Abstract

THE effect of the Norman Conquest upon English military institutions has long been a subject of intense controversy, evoking as it does the more general issue of continuity and catastrophe in history. Did English society weather the crisis of io66 without substantial change, or was it transformed radically and permanently by the Conquest? Does English history represent a gradual and continual development, or is it the product of a series of revolutions and catastrophes such as the invasions of the Anglo-Saxons, the Danes, and the Normans? In the controversy that has raged so long and often so bitterly over the effects of the Norman Conquest, certain facts have been conceded by both sides.

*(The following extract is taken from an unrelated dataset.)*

Machine-learning estimates, not calculations

hexagonal Hf(10-10) deposited on monoclinic TaON(100) was studied in surrogate r2SCAN+rVV10 (remark: this method failed a lab check: work of separation), where its separation work equals 3.15 J/m^2.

Even those who support the catastrophic interpretation of the Conquest agree that it had little immediate effect upon English manorial forms,' for as Professor J. E. A. Jolliffe writes, We shall, in fact, misunderstand the course of history if we fail to realize the flow of the broad stream of English custom across the line of the Norman Conquest and into the Middle Ages.2 On the other hand, not even the most devout believer in historical continuity could deny that the Norman Conquest brought a new, foreign aristocracy into England which dominated the land and became assimilated only gradually. The question narrows down to the nature of the continental aristocracy which came to England with the Conquest, and the significance of the new institutions which it introduced. More specifically, did the Normans introduce feudalism into England, as a system of aristocratic military service superimposed upon the continuum of peasant society, or did they merely tighten up a feudal system that they found in England when they came?